Step 1️⃣: Importing Required Libraries
import numpy as np
➡ numpy is used for numerical operations (arrays, math, statistics).
import pandas as pd
➡ pandas is used to load and work with datasets in table format (rows & columns).
import matplotlib.pyplot as plt
➡ matplotlib helps in creating visual graphs and plots.
import seaborn as sns
➡ seaborn is used for advanced visualization; it makes graphs prettier and more readable.
Step 2️⃣: Load Dataset
df = pd.read_excel('/content/Fraud_Dataset_with_Issues.xlsx')
➡ Reads the Excel dataset and stores it in a DataFrame named df.
Step 3️⃣: Exploring the Dataset
df.head()
➡ Shows the first 5 rows of the dataset.
df.head(15)
➡ Shows the first 15 rows for more preview.
df.tail()
➡ Shows last 5 rows of the dataset.
df.tail(10)
➡ Shows last 10 rows of the dataset.
df.columns
➡ Lists all column names.
df.shape
, ➡ Shows number of rows and columns (format: rows, columns).
df.dtypes
➡ Displays the data types of each column (int, float, object/text).
df['CustomerLocation']
➡ Displays the “CustomerLocation” column values.
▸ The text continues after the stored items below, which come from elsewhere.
Calculated properties

Ga3AsP2 (P21), Cd substituting for Ga (site 2 of 3), 1 in 12
functional: DFT (PBE)
remark: doubtful: it includes the strain energy of another functional's geometry
substitution energy E_sub: 1.3 eV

Computed values

crystal & symmetry & system & functional & formation energy [eV] \\
\hline
hexagonal Ta₆CrAlC₄ & #187 & Vac_Cr⁰ center, 48-atom host supercell, chemical potentials taken from the elemental phases & r²SCAN & 0.3 \\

{"compound": "C11b MoSi2(110) / CsCl-type IrAl(110) junction", "system": "listed from the bottom up, matched at 8:11 surface cells, strained by up to 2%, each crystal's close-packed rows turned from the last one's by 13°", "method": "RPBE", "remark": "the same calculation in r2SCAN missed its lab check; an idealized interface", "work of adhesion Wad of the MoSi₂ (lower)/IrAl (upper) interface [J m⁻²]": 2.44}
With HSE06, we obtain for MgMnF₅ [P2₁/c, monoclinic] a calculated minimum direct energy gap of 4.22 eV.
Calculations on LaMgAuP₂ [P3m1, trigonal] with HSE06 yield a calculated minimum direct energy gap of 1.52 eV, a calculated band gap in the presence of spin-orbit coupling of 0.81 eV and a calculated direct band gap with SOC of 1.48 eV.
Calculations on BaZn(SeO4)2 [R-3] with HSE06 yield a calculated minimum direct energy gap of 5.56 eV and a calculated band gap in the presence of spin-orbit coupling of 5.36 eV.
With HSE06, we obtain for KPO2NH [R-3] a calculated minimum direct energy gap of 7.17 eV and a calculated band gap in the presence of spin-orbit coupling of 7.14 eV.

First-principles data

The point defect Nᵢ in monoclinic ordered Hf₀.₅Zr₀.₅O₂ [Pc] (polar orthorhombic phase, Hf and Zr in alternate (001) planes, charge -2, spin 1/2, about C1 symmetry, nucleus: Hf with 7 O at 2.06 to 2.35 Å and 1 N at 2.46 Å, 2.46 Å from the atom with the most spin) was studied in PBEsol on HSE06 geometries (remark: this charge is never the stable one; the isotropic part lacks core polarization), where its ¹⁷⁷Hf Fermi contact hyperfine interaction equals 30.2 MHz and its ¹⁷⁷Hf dipolar HFC A_dip (A∥ = A_iso + 2A_dip) equals 4.64 MHz.
Within HSE06, the point defect Feᵢ in monoclinic hafnium(IV) oxide (charge 0, spin 1, about C1 symmetry, nucleus: Hf with 7 O at 2.10 to 2.24 Å and 1 Fe at 2.73 Å, 2.73 Å from the atom with the most spin) (remark: hardly checked against measurements for such a metal; the orbital term is left out, and may be large; the isotropic part lacks core polarization) is found to have a ¹⁷⁷Hf Fermi contact hyperfine interaction of -1.75 MHz and a ¹⁷⁷Hf dipolar HFC A_dip (A∥ = A_iso + 2A_dip) of -2.54 MHz.
Within PBEsol on HSE06 geometries, a vacancy of Hf in HfSiO4 [I41/amd] (charge -3, spin 1/2, about Cs symmetry, nucleus: Hf with 8 O at 2.08 to 2.30 Å, 4.23 Å from the atom with the most spin) (remark: this charge is never the stable one; the isotropic part lacks core polarization) is found to have a ¹⁷⁷Hf Fermi contact hyperfine interaction of -1.37 MHz and a ¹⁷⁷Hf dipolar HFC A_dip (A∥ = A_iso + 2A_dip) of 0.14 MHz.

First-principles data

Task: estimate the SCAN result for CaOTeZn in P6_3mc, hexagonal.
Answer: calculated smallest direct gap 1.869 eV

Q: What does r²SCAN+D3(BJ)+SOC give for Hg3STe2 in Imm2, orthorhombic (remark: doubtful: the gap is so narrow that the bands may be crossed or inverted)?
A: The calculated smallest direct gap is 0.097 eV.

Task: estimate the HSE06 hybrid DFT result for AsInSeZn in R3m, rhombohedral.
Answer: calculated smallest direct gap 0.975 eV

Task: estimate the SCAN0 result for ordered Mg0.5Cd0.25Zn0.25O in P-4m2, tetragonal.
Answer: calculated smallest direct gap 3.861 eV

Q: What does PBEsol+U give for LiHgSBr in P3m1?
A: The calculated smallest direct gap is 0.352 eV.

Q: What does evGW@r²SCAN give for aluminum phosphide in P4_2/mnm, tetragonal (+3% biaxial (100) strain at constant perpendicular cell length)?
A: The calculated smallest direct gap is 2.784 eV.
Measurements on unstrained AlP (F-43m) find a smallest direct gap of 3.62 eV (experimental value from Madelung's handbook).

Task: estimate the HSE06 hybrid DFT result for C3Si2Ti in P3m1, trigonal (under 5 GPa).
Answer: calculated smallest direct gap 1.835 eV

Q: What does DD-PBE0 give for Br2PSbSr4 in I-4m2, tetragonal (under 2 GPa)?
A: The calculated smallest direct gap is 1.883 eV.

Simulation summary

DFT (r2SCAN) gives Zn4In3HgAl4 in I4mm, tetragonal an energy of mixing ΔE_mix (reference states: ZnInAl and ZnHgAl, both in space group P4/nmm) of 0.997 meV/atom.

Task: estimate the DFT-PBE result for CoNiCu2 (P3m1).
Answer: magnetic moment 0.54 Bohr magnetons per atom

Q: What does DFT-PBE give for CaFe4Sb12 skutterudite?
A: The magnetic moment is 0.12 Bohr magnetons per atom.

Task: estimate the DFT (r2SCAN) result for Mn2P (P-62m) (magnetic ordering: ferromagnetic).
Answer: magnetic moment 1.71 Bohr magnetons per atom

Task: estimate the AM05 result for Fe7Ge4 (P-6m2).
Answer: magnetic moment 1.17 Bohr magnetons per atom

Task: estimate the DFT-PBEsol result for a sheet of Cr2PbGeI2 (under an in-plane biaxial strain of +1.5%).
Answer: magnetic moment 1.36 Bohr magnetons per atom

Task: estimate the DFT-PBE result for CoAg2Al2 (R-3m) (alternating spin-up and spin-down (0001) planes).
Answer: magnetic moment 0.00 Bohr magnetons per atom

Q: What does DFT-PBE give for Fe7Ni (C2/m) (+0.8% [100] uniaxial strain)?
A: The magnetic moment is 2.23 Bohr magnetons per atom.

Task: estimate the DFT (r2SCAN) result for Ba2OsGaO6 (Fm-3m) (remark: not the ground state).
Answer: magnetic moment 0.30 Bohr magnetons per atom

Task: estimate the HSE03 result for a sheet of VHfS2Se2.
Answer: magnetic moment 0.21 Bohr magnetons per atom

Task: estimate the rev-vdW-DF2 result for BiMnO3 (R3c).
Answer: magnetic moment 0.80 Bohr magnetons per atom
As measured, BiMnO3 (phase not stated) has a saturation moment per atom of 0.72 μB (bulk, low temperature, per perovskite unit cell).

Q: What does DFT-PBEsol give for spinel Lu2MnS4 (+1.5% [110] uniaxial strain)?
A: The magnetic moment is 0.71 Bohr magnetons per atom.

Task: estimate the DFT (r2SCAN) result for FeIn2S4 (Fd-3m).
Answer: magnetic moment 0.57 Bohr magnetons per atom

Q: What does DFT (r2SCAN) give for CsInVF5 (Imma)?
A: The magnetic moment is 0.00 Bohr magnetons per atom.

Q: What does DFT-PBEsol give for PdFe3 (R-3m)?
A: The magnetic moment is 2.08 Bohr magnetons per atom.

Task: estimate the DFT (r2SCAN) result for Fe3PtNi8 (Pmmm).
Answer: magnetic moment 1.32 Bohr magnetons per atom

Q: What does SCAN give for CaSrRu2O6 (Amm2)?
A: The magnetic moment is 0.40 Bohr magnetons per atom.

Q: What does DFT (r2SCAN) give for CsMnI3 (P63/mmc) ((0001) plane strained biaxially by -1.2%)?
A: The magnetic moment is 0.00 Bohr magnetons per atom.

Task: estimate the r2SCAN+rVV10 result for MoVS4 (P-6m2).
Answer: magnetic moment 0.16 Bohr magnetons per atom

Task: estimate the DFT (r2SCAN) result for Mn4Se3Te (Pmm2) (-1.2% [100] uniaxial strain).
Answer: magnetic moment 0.00 Bohr magnetons per atom

Q: What does revTPSS give for TiMo (P4/mmm)?
A: The magnetic moment is 0.14 Bohr magnetons per atom.

Q: What does DFT-PBE give for BiFe2AlO6 (R3) (+1.2% shear deformation between [1-100] and [0001])?
A: The magnetic moment is 0.00 Bohr magnetons per atom.

Task: estimate the revPBE result for CrTiCN (R3m) (fixed VTiCN cell).
Answer: magnetic moment 0.54 Bohr magnetons per atom

Q: What does DFT (r2SCAN) give for Ru2Ni (Fm-3m) (fixed Fe2Ni cell)?
A: The magnetic moment is 0.00 Bohr magnetons per atom.

Q: What does revPBE give for CaTiAsI (Pmm2)?
A: The magnetic moment is 0.50 Bohr magnetons per atom.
## SnGe in Imm2, ε$_{biax}$ = +2% in the (010) plane
DFT (r2SCAN) results
largest Ge–ligand distance in the first coordination shell: 2.684 angstrom
ε$_⊥$ (normal to the (010) plane): -1.335 %

## SiSn in P6$_3$mc
DFT-PBEsol results
average volume per atom: 26.9 A^3/atom

## Rb$_2$KFe$_2$O$_4$ in Cmcm
PBE+U results
average volume per atom: 19.7 A^3/atom

## Ga$_5$InP$_6$ in P3m1
DFT (r2SCAN) results
hole effective mass m$_h$* harmonically averaged over directions: 0.315 mₑ

## Ba$_2$LaTaO$_6$ in C2/m, ε$_{biax}$ = +1% in the (001) plane
PBEsol0 results
theoretical direct band gap: 5.875 eV

## rutile titanium dioxide in P4$_2$/mnm, sheared by +1.5% between the [100] and [001] axes
GW (G₀W₀@PBE) results
theoretical band gap E$_g$: 3.05 eV
experiment: unstrained TiO2 (rutile, P42/mnm): band gap = 3.0 eV

## SnWO$_5$ in C2
hybrid DFT (HSE06) results
theoretical band gap E$_g$: 3.68 eV

## AlB$_3$N$_3$P in Pmm2
PBE+D3(BJ) results
remark: doubtful
hole effective mass m$_h$* harmonically averaged over directions: 0.454 mₑ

Calculations on benzoic acid adsorbed on W (110), bare (1.13 nm² cell) with r2SCAN+rVV10 yield a shortest distance from the molecule's O to the surface's W of 2.05 Å, a shortest distance from the molecule's C to the surface's W of 2.19 Å, an elongation of the molecule's most stretched O-C bond on adsorption of 10 % and a net Bader charge of the adsorbed molecule of -1.86 e.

Computed values

Formula	Symmetry	Functional	Self-trapping energy of the hole polaron [eV]	Self-trapped hole (STH) level above Ev [eV]	Depth of the self-trapped hole level on O [eV]
KGaO2	No. 61	DFT-r2SCAN	0.79	1.97	1.97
Computed values

ordered Ge0.5Si2.5N4 (space group Pm) by PBE -> mean distance from Si to its 4 nearest neighbours 1.753 Å
Ti2SiO6 (space group C2) by PBEsol -> mean distance from Si to its 4 nearest neighbours 1.630 Å, mean distance from Ti to its 4 nearest neighbours 1.805 Å
Al8C3Si2Ge (space group Cm) by PBE -> mean distance from Si to its 4 nearest neighbours 2.523 Å, mean distance from Ge to its 4 nearest neighbours 2.570 Å
ordered Si0.75Ge0.25 (space group Cc) by PBE -> mean distance from Si to its 4 nearest neighbours 2.402 Å, mean distance from Ge to its 4 nearest neighbours 2.445 Å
Simulation summary

Ca(N₃)₂ (Fddd) | derived from diffusion Monte Carlo on cohesion (with LDA's fixed nodes) and from the RPA on formation and cohesion (on r2SCAN's orbitals) | cohesive energy missed by the RPA 0.12 eV per atom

Calculated properties

Compound  Space group  Functional  Cell volume per atom [Å³/atom]
Ge7Si3  R3m  HISS  21.6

Computed values

rock-salt MgO with 1 Be for Mg in 16 formula units, (001) film at +1% biaxial strain, space group Cm, pseudocubic axes a ≤ b by PBEsol on r2SCAN+rVV10 geometries (remark: this method missed its lab check) → optical permittivity along a 3.20, optical permittivity along b 3.20, optical permittivity along c 3.17
Cu (space group Fm-3m), interstitial H at the coherent twin boundary on (111) by PBEsol on r2SCAN geometries (remark: not checked against measurements) → segregation energy (on the lowest site in the fault, negative if bound) -0.025 eV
| Crystal | Case | Method | Remark | Result |
|---|---|---|---|---|
| HCOOH* → CHOH* + O* on Mo(110) already carrying 5.3 × 10¹⁴ Br adatoms/cm² | surface cell area 1.12 nm² | optB88-vdW//rev-vdW-DF2 | not checked against measurements; the layer rearranges into a higher form than its reference, and a lower one may exist; an adsorbed state may be short-lived | energy change of the surface reaction, each species adsorbed on its own -0.83 eV |
| SiMe3Cl adsorbed on Ru(0001), with a full layer of H in fcc hollows | molecular adsorption, coverage 0.99 nm⁻² | rev-vdW-DF2 | not checked against measurements | adsorption energy E_ads (negative = exothermic) -0.37 eV |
{"compound": "CuInSiS4", "space_group": "I-4", "method": "r2SCAN", "refractive indices for light polarised (across c)": 2.502, "refractive indices for light polarised (along c)": 2.476}
{"compound": "beryllium metaphosphate (BeP2O6)", "space_group": "C2221", "method": "r2SCAN", "refractive indices for light polarised (along a)": 1.527, "refractive indices for light polarised (along b)": 1.514, "refractive indices for light polarised (along c)": 1.509}
{"compound": "W2SeS3", "space_group": "P-6m2", "method": "r2SCAN and r2SCAN+rVV10", "refractive indices for light polarised (across c)": 3.697, "refractive indices for light polarised (along c)": 2.383}
{"compound": "strontium pyrotantalate (Sr2Ta2O7)", "space_group": "Cmc21", "method": "r2SCAN", "refractive indices for light polarised (along a)": 2.060, "refractive indices for light polarised (along b)": 1.978, "refractive indices for light polarised (along c)": 2.053}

According to DFT (r2SCAN), the complex formed by oxygen-site carbon and oxygen-site carbon in ordered Hf0.5Zr0.5O2 [Pc] (polar o-phase, Hf/Zr on alternating (001) planes, q = +2, at sites O (2 Hf at 2.04–2.13 Å, 1 Zr at 2.17 Å) and O (2 Hf at 2.04–2.14 Å, 1 Zr at 2.17 Å)) (remark: such values missed their lab check, which had only other elements; the frozen core may make Hf's shifts 10 to 20% too large) has a Hf 4f binding energy shift relative to defect-free bulk in the initial-state approximation (single atom 2.1 Å from the defect centre) of 0.22 eV, a Hf 4f binding energy shift relative to defect-free bulk in the initial-state approximation (single atom 2.5 Å from the defect centre) of 0.43 eV and a Hf 4f binding energy shift relative to defect-free bulk in the initial-state approximation (single atom 3.6 Å from the defect centre) of 0.29 eV. At the DFT (r2SCAN) level, Al on Hf's site next to Si on Hf's site in monoclinic HfO2 [P21/c] (charge -1) (remark: such values missed their lab check, which had only other elements) shows a Hf 4f binding energy shift relative to defect-free bulk in the initial-state approximation (single atom 3.1 Å from the defect centre) of 0.05 eV, a Hf 4f binding energy shift relative to defect-free bulk in the initial-state approximation (single atom 3.9 Å from the defect centre) of -0.31 eV and a Hf 4f binding energy shift relative to defect-free bulk in the initial-state approximation (single atom 5.3 Å from the defect centre) of -0.45 eV. At the DFT (r2SCAN) level, hafnium-site titanium in hafnon (HfSiO4) (net charge 0 e) (remark: such values missed their lab check, which had only other elements) shows a Hf 4f binding energy shift relative to defect-free bulk in the initial-state approximation (single atom 3.6 Å from the defect centre) of -0.04 eV.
Zn3TeS2 in Cmc2_1 by r²SCAN+rVV10 -> mean atomic volume 22 A^3/atom
La8ReZn7C8 in Cm by DFT (r2SCAN) -> bulk modulus K 71 GPa
(11-21) TmCuAl surface in P-62m by DFT (r2SCAN) -> surface energy γ 1.5 J m⁻²
CuFeO3 in P-1 by r²SCAN+U+rVV10 -> magnetic moment 0.0 μ_B/atom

[HSE06@PBE] monoclinic ordered Mg0.25Cd0.75O (Pm): calculated E_gap = 1.62 eV
[HSE06@PBE] tetragonal TaAlO4 (P-421m): calculated E_gap = 5.54 eV
[r²SCAN] zinc-blende SiGe (F-43m): calculated E_gap = 0.78 eV [expt.: Si0.5Ge0.5 (alloy, amorphous): optical gap 1.45 eV (film, hydrogenated a-Si,Ge:H, about 50 at.% Ge, glow discharge, Tauc plot)]
[HSE06@PBE] ilmenite-type MgGeO3, uniaxial [11-20] strain of +1.5%, laterally clamped: calculated E_gap = 5.85 eV [expt.: unstrained MgGeO3 (Pbca): optical gap 5.68 eV (polycrystal, 295 K, diffuse reflectance)]
[HSE06@PBE] BaPbSn2O6 (P4/mmm), +1.6% biaxial strain in the (001) plane, other dimensions held: calculated E_gap = 1.97 eV
[GW (G0W0 from PBE)] 2H-SiC, +1.5% equibiaxial strain in (0001): calculated E_gap = 3.24 eV [expt.: unstrained SiC (2H, P63mc): band gap 3.3 eV (298 K, indirect, approximate)]
[PBE0@PBE] monoclinic In2Na3Cl5 (C2/m): calculated E_gap = 4.19 eV
[PBEsol+D3(BJ)] cubic ordered Ga0.25Al0.75N (P-43m): calculated E_gap = 3.34 eV [expt.: Ga0.25Al0.75N (alloy, wurtzite, P63mc): band gap 5.25 eV (film, 300 K, deep-UV photoluminescence)]
[HSEsol] CaSnO2 (P4mm): calculated E_gap = 2.33 eV
[PBE+rVV10L] trigonal Ru2HfN3 (P-3m1): calculated E_gap = 0.00 eV
[GGA-PBE] tetragonal Hf2InCsO6 (P4/mmm), under an applied pressure of 9 GPa: calculated E_gap = 0.33 eV
[HSE06@PBE] In2GaAlO6 (P-6m2), -1.5% biaxial strain in the (11-20) plane: calculated E_gap = 3.26 eV
[GGA-PBE] LiFePO4 (I-4), spins alternating (001) planes: calculated E_gap = 0.25 eV
[SCC-DFTB (tight binding)] 2H-Ag, uniaxial strain ε = +0.5% along [0001]: calculated E_gap = 0.00 eV [expt.: unstrained Ag (Fm-3m): band gap 0 eV (a metal, no gap)]
[r²SCAN] cubic NbAg3S4 (P-43m): calculated E_gap = 1.87 eV
[r2SCAN+SOC] hexagonal MoZrN2 (P-6m2): calculated E_gap = 0.00 eV
[GLLB-SC] 2H-WSe2 (P63/mmc), -3% equibiaxial strain in (0001): calculated E_gap = 1.26 eV [expt.: unstrained WSe2 (P63/mmc): band gap 1.2 eV (indirect)]
[HSE] orthorhombic KCO2 (Pbam), under +3% shear between [010] and [001]: calculated E_gap = 4.48 eV
[GGA-PBEsol] Al4PAs3 (R3m), +1.5% biaxial strain in the (0001) plane: calculated E_gap = 1.26 eV
[r²SCAN] monoclinic ordered Hf0.5Ti0.5O2 (C2/m): calculated E_gap = 3.19 eV [expt.: Hf0.5Ti0.5O2 (orthorhombic, Pbcn): optical gap 3.42 eV (film, annealed, indirect allowed transition, XPS Hf:Ti 0.38:0.62, optical absorption)]
[GGA-PBEsol] Ga2SeTe2, 2D sheet, at the lattice parameters of Sb2SeTe2: calculated E_gap = 0.00 eV
[HSE06@PBE] monoclinic ordered SnS1.75Se0.25 (Pm), uniaxial strain ε = -1.5% along [100]: calculated E_gap = 1.49 eV
[HSE06@PBE] 1T-SnSe2 (P-3m1): calculated E_gap = 0.92 eV [expt.: band gap 1.31 eV (indirect absorption edge at 5-300 K)]
[GW (G0W0 from PBE)] SnPtS4 (P2/m), +1% biaxial strain in the (100) plane, other dimensions held: calculated E_gap = 1.37 eV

{"compound": "CoAlO₃", "space_group": "R3̄", "method": "r2SCAN+U", "average phonon frequency of the Co atoms [cm-1]": 359, "average phonon frequency of the Al atoms [cm-1]": 425, "average phonon frequency of the O atoms [cm-1]": 552}
{"compound": "BaCu₈P₄", "space_group": "I4/m", "method": "r2SCAN", "average phonon frequency of the Ba atoms [cm-1]": 73, "average phonon frequency of the Cu atoms [cm-1]": 136, "average phonon frequency of the P atoms [cm-1]": 273}
{"compound": "ThSi2-type YSi2", "space_group": "I41/amd", "method": "r2SCAN", "average phonon frequency of the Y atoms [cm-1]": 120, "average phonon frequency of the Si atoms [cm-1]": 261}
{"compound": "benitoite-type barium zirconium trisilicate", "method": "r2SCAN", "average phonon frequency of the Ba atoms [cm-1]": 82, "average phonon frequency of the Zr atoms [cm-1]": 233, "average phonon frequency of the Si atoms [cm-1]": 595, "average phonon frequency of the O atoms [cm-1]": 499}
{"compound": "MnP-type iron monoarsenide", "space_group": "Pnma", "method": "r2SCAN", "average phonon frequency of the Fe atoms [cm-1]": 213, "average phonon frequency of the As atoms [cm-1]": 189}
{"compound": "K₂HgO₂", "space_group": "I4/mmm", "method": "r2SCAN", "average phonon frequency of the K atoms [cm-1]": 134, "average phonon frequency of the Hg atoms [cm-1]": 86, "average phonon frequency of the O atoms [cm-1]": 340}
{"compound": "TiFe4Si3", "space_group": "P4/mmm", "method": "r2SCAN", "average phonon frequency of the Ti atoms [cm-1]": 313, "average phonon frequency of the Fe atoms [cm-1]": 281, "average phonon frequency of the Si atoms [cm-1]": 345}
{"compound": "SrZnNiF₆", "space_group": "P3̄1c", "method": "r2SCAN+U", "average phonon frequency of the Sr atoms [cm-1]": 136, "average phonon frequency of the Zn atoms [cm-1]": 193, "average phonon frequency of the Ni atoms [cm-1]": 237, "average phonon frequency of the F atoms [cm-1]": 278}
First-principles data

Crystal  Method  Remark  Result
gas-phase reaction Zr(OMe)3(OiPr) → Zr(OMe)3 + OiPr  a collision-limit estimate on r2SCAN-D4//PBE0-D3(BJ)  not checked against measurements  log10 of an upper bound on the high-pressure rate constant in s⁻¹ (200 °C) -30.1; log10 of an upper bound on the high-pressure rate constant in s⁻¹ (300 °C) -21.3; log10 of an upper bound on the high-pressure rate constant in s⁻¹ (400 °C) -15.1
zinc adatom on the (111) surface of iridium  detailed balance with unit sticking on rev-vdW-DF2  this method missed its lab check on binding energies  log10 of the desorption rate constant in s⁻¹ (200 °C) -4.1; log10 of the desorption rate constant in s⁻¹ (300 °C) -1.0; log10 of the desorption rate constant in s⁻¹ (400 °C) 1.2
Calculated properties

We ran Boltzmann transport with scattering in proportion to the density of states (r2SCAN's bands fitted to HSE06's, with spin-orbit coupling) on ZrMoTeSeS₂ in P-3m1, no. 164 (temperature: 300, bands: hse06, doping: 20) and found that its thermoelectric power for 10²⁰ electrons/cm³ at 300 K assuming a relaxation time inversely proportional to the density of states is -138 uV/K and its S (p = 10²⁰ cm⁻³, T = 300 K, τ⁻¹ ∝ DOS) is 75 uV/K.

We ran r2SCAN+rVV10 on CuGaSi₂N₄ in Pc, no. 7 and found that its magnetic moment per atom is 0.00 μB per atom.

We ran r2SCAN+U on Ti₂O₃ in Pbcn, no. 60 and found that its energy change from FM to the most stable non-FM ordering is -17 meV per magnetic atom.

We ran a model fitted to full electron-phonon transport (PBEsol, on bands fitted to HSE06's, with spin-orbit coupling) on Cd4TeSeS2 in I-42m (remark: not converged) and found that its optimised power factor S²σ for hole doping (directional mean, model calibrated on full matrix elements) is 6.2 μW/(cm K²).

df['CustomerLocation'].unique()
➡ Shows unique values present in that column.
df.describe()
➡ Gives basic statistics summary like mean, min, max, std deviation for numeric columns.
Step 4️⃣: Handling Missing Values
df.isnull().sum()
➡ Counts missing (NULL) values in each column.
df = df.dropna()
➡ Removes all rows containing missing data.
df.shape
➡ Check new dataset size after removing missing values.
df.describe()
➡ New statistical summary after cleaning.
Step 5️⃣: Convert Text Labels to Numbers (Encoding)
df['CustomerLocation'] = df['CustomerLocation'].map({'Foreign': 1, 'Local': 0})
➡ Converts text categories to numbers because ML models require numeric input.
df.head()
➡ Check updated dataset.
df['CustomerLocation'].unique()
➡ Confirm conversion worked (should show only 0 and 1).
df['CustomerLocation'].value_counts()